A Rhode Island school district sent a notice to parents that they will only serve cold sandwiches to students whose families owe lunch money, The Providence Journal reports.
The school district said in a statement that “if money is owed on a paid, free, or reduced lunch account a sun butter and jelly sandwich will be given as the lunch choice until the balance owed is paid in full or a payment plan is set up through the food service office.”
“This policy actually comes out of a serious debt that we’re incurring by people who are not paying for their lunches, and it’s getting worse,” the School Committee’s chairwoman, Karen Bachus, told The Providence Journal.
Bachus said that the district has distributed $40,000 in lunches this school year that haven’t been paid for.
Bachus told the outlet that the district is targeting “debts incurred by parents who can afford to buy lunch but aren’t providing lunch money, as well as debts potentially run up by parents who might have a hardship but haven’t yet filled out the necessary paperwork to line up assistance.”
“This is for people who are just not putting money in their children’s accounts or who are not giving their children money to buy lunch,” Bachus said.

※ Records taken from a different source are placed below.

Computed values

With OFR2, we obtain for Zr3O2S (space group P63/mmc) a computed electronic band gap of 0.00 eV.

Calculations on GaP (space group Pa-3) (on the lattice of GaAs) with HSE06 yield a computed minimum direct band gap of 0.586 eV. Measurements on unstrained GaP (F-43m) find a smallest direct gap of 2.9 eV (300 K).

With PBEsol, we obtain for LaMn2AlGaB (space group P4mm) a lowest zone-center optical phonon frequency (negative if imaginary) of 130.1 cm-1.

With r²SCAN, we obtain for hexagonal Ga3AlAg6Sr2 (space group P-6m2) an enthalpy of formation of -0.24 eV per atom.

Calculations on orthorhombic PbBr2 (at 6 GPa) with r²SCAN yield a θ_D^el of 165.7 K.

Calculations on orthorhombic PdBaSi2Ge (space group Fmm2) with PBEsol yield a mean density of states in a window of roughly ±0.4 eV centred on E_F of 0.334 states/eV per atom, a frequency of the highest optical mode at Γ in the computed cell of 342.5 cm-1 and a formation energy referenced to the I4mm phases of BaPdSi3 and BaPdGe3 of 6.632 meV per atom.

Calculations on ZnLi2SiS4 (space group Pmn21) with r²SCAN yield a mean atomic volume of 19.3 Å3/atom.

With AM05+SOC, we obtain for Mg2In (space group Pmmn) a mean density of states in a window of roughly ±0.2 eV centred on E_F of 0.369 states/eV per atom.

With PBEsol+DMFT, we obtain for tetragonal Zn2RuLu (space group I4/mmm) a largest lasting magnetic moment of any d shell in the paramagnetic regime of 0.106 μB, a maximum equal-time d-shell moment of 1.402 μB and a quasiparticle mass enhancement factor m*/m_b of 1.107.

Calculations on orthorhombic HfAg2Se3 (space group Imm2) with MS-B86bl yield a directional harmonic mean hole mass ⟨1/m_h*⟩⁻¹ of 0.514 mₑ.

Calculations on tetragonal InTi2HfC (space group P4/mmm) with PBEsol yield an enthalpy of formation of -0.59 eV per atom.

With r²SCAN, we obtain for Sr2TaNbO7 (space group Cm) (-4.5% biaxial strain in the (001) plane, other dimensions held) a lowest zone-center optical phonon frequency (negative if imaginary) of -42.47 cm-1, a relative permittivity ε_r (electronic contribution, averaged over directions) of 3.286 and an isotropically averaged refractive index n(λ → ∞) of 1.813.

Calculations on trigonal SnSiC (space group P-3m1) with SevenNet-0 (machine-learned potential) yield a mean atomic volume of 20.3 Å3/atom.

Calculations on hexagonal Fe5W (space group P-62m) with HSE06 yield an incompressibility of 331 GPa.

With HSE06, we obtain for monoclinic CuCrTe4 (space group P2/m) (in the CrAuTe4 lattice) a computed electronic band gap of 0.00 eV.

With r2SCAN+SOC, we obtain for Pd4Cu (space group I4/mmm) (remark: doubtful) a mean density of states in a window of roughly ±0.2 eV centred on E_F of 1.595 states/eV per atom.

Parents slam school for shaming kids:
“That doesn’t seem right,” Julle Hener, whose two children attend E.T. Wyman Elementary School, told The Journal. “I don’t know what the solution is. I understand they need to collect that money somehow, too, but how to do it, I don’t know.”
Melissa Washington and Kayla Cabral, whose kids go to school at Wyman, added that the $2 lunches are too expensive for many parents to begin with.
According to NBC News, nearly 70% of school lunches in the state are served for free or at a reduced price based on family income.
"This is absolutely awful. Our schools shouldn't be in the business of shaming children," a commenter wrote on the district’s Facebook post.
"Just give the kids lunch. ... we cant spring for a chicken patty for a hungry kid? What if this is their only meal of the day?" another commenter asked.
Bachus told NBC News that the district took steps to try to avoid “shaming” kids.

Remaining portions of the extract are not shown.